I asked her about her family, her major, her car, The Phoenix Suns. I was so worried about awkward silences or pauses I plowed through our conversation like it was a murder investigation. It wasn’t so much a date as an interrogation.
I am fortunate that while I do sweat profusely, it is not from my face, just under my arms. So I sat there, as a small cascade of Old Spice infused salt water ran down my sides, doing my damndest not to lift my arms and showcase the lake-size sweat stains that would make The Dancer think I was going through some sort of amphetamine withdrawal.
She was extremely friendly, smiley, and much nicer than she needed to be. She answered every question, probably asked me some, and laughed at my jokes.
I was too young, nervous, and smitten to understand if you don’t have a great conversation with somebody it isn’t necessarily your fault. I felt I had to be entertaining. I didn’t know how to be myself. I didn’t know so many things.
But how could I? For my first real date I had asked a woman whose part time job was dancing for thousands of screaming basketball fans. It was like I had decided to get into juggling and started with rabid wolverines.
After an indeterminate amount of sweaty time, lunch ended and we walked over to the ice cream place. The date ended shortly thereafter. There wasn’t a kiss, but maybe a hug. Which I shudder to think how wet her shoulder would have been after an immersion in my peat bog of an armpit.
Several days passed, where I obsessed over the amount of time I should wait before calling her again. I settled on three days as it was the common practice of the time.
I remember dialing her number on the smooth buttons of the white corded telephone in my bedroom. No answer. I left a message.
And didn’t hear from her again.
I was sad about it. I figured I must have blown it by talking to much. She was a Phoenix Suns Dancer for heaven’s sake! She probably had millionaires sitting in the front row of basketball games asking her out on the weekly. I was a sweaty, lanky, overly jokey kid, way out of my league.

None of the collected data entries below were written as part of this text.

Calculations on AgCu2SbTe4 (I-42m) (at 6 GPa) with optB86b-vdW yield a near-Fermi-level density of states (DOS, window half-width ≈ 0.2 eV) of 0.161 states/eV per atom.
Computed values

TiHfB4 [P6/mmm, No. 191] (uniaxial strain ∥ [0001]: +2.4%) was studied in DFT-r2SCAN, where its wavenumber of the lowest-lying optical phonon at the Brillouin zone centre (negative if imaginary) equals 213.4 1/cm.
sodium chromite (NaCrO2) [C2/m, No. 12] (uniaxial strain ∥ [001]: +1.5%) was studied in MACE-MPA-0 (machine-learned potential), where its volume equals 11.0 A^3/atom.
RbAlSiO4 [P63] (-3% uniaxial strain along [11-20]) was studied in HSE06@PBE, where its computed smallest direct gap equals 6.387 eV.
Experimentally, Nb2CSn (P63/mmc) has a band gap of 0 eV (a metal, no gap). Within DFT-PBEsol, Nb2CSn MAX phase [P63/mmc] is found to have a computed band gap E_g of 0.00 eV.
B5Al3N8 [P3m1] was studied in MACE-MPA-0 (machine-learned potential), where its ΔH_f equals -0.94 eV per atom.
Within PET-OMat-S (machine-learned potential), Co3Ru2Si10 [R-3m, No. 166] is found to have a K_0 of 155 GPa.
CaCsI2Br [Pmmm, No. 47] ((001) biaxial strain, ε = -2%) was studied in HSE06@PBE, where its computed smallest direct gap equals 4.871 eV.
Within MACE-MPA-0 (machine-learned potential), SnHfO4 [R-3m, No. 166] is found to have a volume of 11.0 A^3/atom.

DFT results

reaction Ru(cymene)(chd)* → Ru(cyclo[C(CH(CH3)2)CHCHC(CH2)CHCH])(chd)* + H* on Ru(0001) precovered with 10.1 H per nm², 1.59 nm² cell, chd: 1,3-cyclohexadiene, cymene: p-cymene
functional: harmonic transition-state theory on RPBE//rev-vdW-DF2
remark: the search may have missed a lower arrangement of the layer; may be too fast, as any rise to the separated fragments isn't counted; the reactant is unbound in this method, so this means little
log10(kf/s⁻¹) at 200 °C: 10.5
log10(kf/s⁻¹) at 300 °C: 10.9
log10(kf/s⁻¹) at 400 °C: 11.3

BF* → B* + F* on Mo(321)
functional: harmonic transition-state theory on rev-vdW-DF2
remark: this method missed its lab check on barriers
log10(kf/s⁻¹) at 200 °C: 5.9
log10(kf/s⁻¹) at 300 °C: 7.0
log10(kf/s⁻¹) at 400 °C: 7.9
log10 of the reverse rate constant in s⁻¹ at 300 °C, per site at unit coverages: 3.4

First-principles data

tantalum pentoxide (Ta2O5) (I4/mmm) | GGA-PBE (remark: without LO-TO splitting) | highest optical phonon frequency at Γ: 1021 cm⁻¹
Y2FeCoO6 (P21/c) | PBE+U | net magnetic moment μ: 0.50 μB/atom
LuYNi2In (Amm2), +3% biaxial strain in the (100) plane, other dimensions held | GGA-PBEsol | average nearest-neighbor distance ⟨d_NN⟩: 2.651 Å | shortest Lu–X distance (X in the first shell): 2.777 Å | longest Lu bond length in the first coordination shell: 2.853 Å
layered hexagonal aluminum nitride, at p = 10 GPa | HSE06@PBE | calculated band gap E_g: 5.09 eV [experiment: AlN (phase not stated) at ambient pressure: band gap = 6.2 eV (extrapolated to 0 K, Varshni fit)]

formula; space group; theory; lowest optical phonon frequency at Γ (imaginary shown as negative) [cm⁻¹]
LiCo2GaS4; I-42m, No. 121; PBEsol; 116.4
Sc2SiSe; R-3m; HSE06; 160.8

formula & space group & theory & density of states within about 0.4 eV of the Fermi energy [states/eV per atom] \\
\hline
triclinic Pt4Pd5Ge4 & P-1 & DFT-LDA & 0.346 \\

We ran PET-OMat-S (machine-learned potential) on Heusler MnNi2Sb and found that its cell volume per atom is 14 Å^3/atom. As measured, MnNi2Sb (Fm-3m) has a volume of 13.50 Å³/atom (diffraction).
When Fe3S4Zn (P-43m, #215) is calculated with r2SCAN meta-GGA (remark: not the ground state; doubtful), the cell volume per atom is 16 Å^3/atom.
When Cu2SnTe3 (Imm2, #44) (P = 2 GPa) is calculated with DFT (PBEsol), the cell volume per atom is 27 Å^3/atom.
When Al2GeIn2MgSe8 (Cm, #8) is calculated with r2SCAN meta-GGA, the cell volume per atom is 24 Å^3/atom.
When Br4CrLi2 (C2/m, #12) is calculated with HSE06 hybrid DFT, the cell volume per atom is 24 Å^3/atom.
When Fe8Ag (I4/mmm) (no spin) is calculated with r2SCAN meta-GGA, the cell volume per atom is 11 Å^3/atom.
We ran SevenNet-l3i5+D3(BJ) (machine-learned potential) on C24H15BiF6O8S8 (P-1) and found that its cell volume per atom is 12 Å^3/atom.
When Cu3Pd4Sn2 (C2/m, #12) (under biaxial strain of -2% in the (100) plane) is calculated with DFT (PBEsol), the cell volume per atom is 14 Å^3/atom.
When B1 AlN is calculated with HSE06 hybrid DFT, the cell volume per atom is 8 Å^3/atom. Experimentally, AlN (P63mc) has a volume of 10.43 Å³/atom (diffraction).
We ran SevenNet-0 (machine-learned potential) on Co2LiSi (Fm-3m, #225) and found that its cell volume per atom is 10 Å^3/atom.
When HfTi3Mo2Ge4 (Amm2) is calculated with r2SCAN meta-GGA, the cell volume per atom is 16 Å^3/atom.
When Ba2O6PbW (C2/m, #12) is calculated with HSE06 hybrid DFT, the cell volume per atom is 16 Å^3/atom.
[DFT (PBEsol)] MoPt in No. 187: average DOS within approximately ±0.2 eV of the Fermi level = 0.751 states/eV per atom, avg. Fermi velocity v_F = 5.702 10⁵ m/s
[DFT (PBEsol)] Ru7Rh3 in No. 187, shear strain of +3% between the [1-100] and [0001] directions: average DOS within approximately ±0.2 eV of the Fermi level = 0.974 states/eV per atom, ΔE vs. the undeformed cell = 5.313 meV per atom, shear stress τ = 4.189 GPa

First-principles data

Calculations on LaYbO3 in Pnma with DFT-r2SCAN yield a net magnetic moment of 0.20 μB/atom.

It was my first real dating failure so I was pretty sad afterwards. Mainly because I had built it up so much.
Several weeks later I got a voicemail. It was The Dancer. She apologized for not calling me back sooner. She told me she had been in a really bad car accident that had totaled her SUV and was just finally getting better.
While I felt horrible she had been in a car accident, I did feel better she called to tell me. At least I had some sort of closure. I felt grateful she wasn’t blowing me off.
Maybe the date hadn’t been as bad as I thought.
But at that point it was the end of the semester and I had packed up my things to head back to New York for the Summer. I would be gone for three months. I don’t remember if I called her back but I know we never spoke again.
It’s probably for the best. I most likely would have died of dehydration on the second date.